(Beginning of Text section)

Increase font size  Decrease font size Date:2017-11-21   Views:391
The ongoing fall in London Metal Exchange aluminum stocks -- which have hit their lowest since August 2008 -- could affect regional premiums and spreads, market sources said.

London Metal Exchange aluminum stocks were 1,150,875 mt as of Monday, almost half the 2,300,550 mt on January 13, LME data showed.

Metal moving to cheaper non-LME warehouses from LME warehouses, the US premium encouraging metal withdrawal from Asian and European LME warehouses, and global demand outpacing supply growth were all given as reasons.

Indeed, most global market participants said there was room for a further fall. Some said stocks could hit 1 million mt, or even 500,000 mt -- the level in November 2005.

Those who saw the fall in stocks fall as merely warrant metal moving to another warehouse saw the smallest move lower from current levels.

One producer source said the metal move was spurred by nearby contango spreads, that have been relatively wide over the past three months.

On the other hand, those who saw a global supply deficit as one of the causes of the fall forecast stocks could fall well below 1 million.

The lowest LME stocks in the past 20 years 298,925 mt on December 19, 2000. Russian producer Rusal said this year that global aluminum demand was forecast at 63.1 million mt, while supply 62.4 million mt.

Market participants said the LME stocks figure alone was not a metric for market tightness as there were hidden stocks.

"Stocks should fall quite a lot in order to see actual tightness in the market like 500,000 mt," a European broker said.

Some area-specific impacts could be expected, sources said.

In Europe, there was talk about whether a potential supply tightness could emerge over coming months. European stocks accounted for 47% of total LME stocks as of November 20.

"The European market does not seem like a market on the verge of tightness. Off-warrant stocks are around 1.5 million mt. Metal holders are disciplined now and they keep it. We are months away from a potential tightness," said a trader.

A second trader said there could be supply tightness in the Rotterdam area entering 2018 due to higher Midwest premiums that could attract metal to the US from Europe.

"There is not much duty-unpaid metal coming to Rotterdam. Off-warrant stocks are around 1.2-1.3 million mt...that could equal to 2-3 months of consumption," the trader said.

"Vlissingen stocks are disappearing which could have an impact on European market and premiums," a European consumer said, adding there was still excess global supply of metal despite winter cuts.

ASIA

In Asia, which has 46% of LME stocks, opinion was similarly divided.

(End of Text section)

Exercise brief: The article on London Metal Exchange aluminum stocks quotes several market sources directly in quotation marks. List every source whose words it quotes that way, using the description the article gives each one.

(Beginning of Data shown)

First-principles data

Calculations on the point defect Si_i^{0} in Zr3Ni4Si4 (#71) (supercell size: 33 atoms) with GGA-PBEsol yield a density of states within about 0.4 eV of the Fermi level of 0.438 states/eV per atom.
With r2SCAN meta-GGA, we obtain for Hg substituting for Al in Ca4Zn2Al (R-3m) (1 in 4) a density of states within about 0.4 eV of the Fermi level of 0.630 states/eV per atom.
Calculations on the point defect v_Mg^{0} (next to 8 Mg, 2 Sc and 2 Zr) in Mg3ScZr2 (#12) (supercell size: 36 atoms) with r2SCAN meta-GGA yield a density of states within about 0.4 eV of the Fermi level of 0.899 states/eV per atom.
Calculations on the point defect v_Sc^{0} (next to 2 C, 2 N and 2 O) in Sc4CNO2 (#139) (supercell size: 40 atoms) with GGA-PBEsol yield a density of states within about 0.4 eV of the Fermi level of 0.176 states/eV per atom.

(End of Data shown)

Result for this task:
- A European broker
- A trader
- A second trader
- A European consumer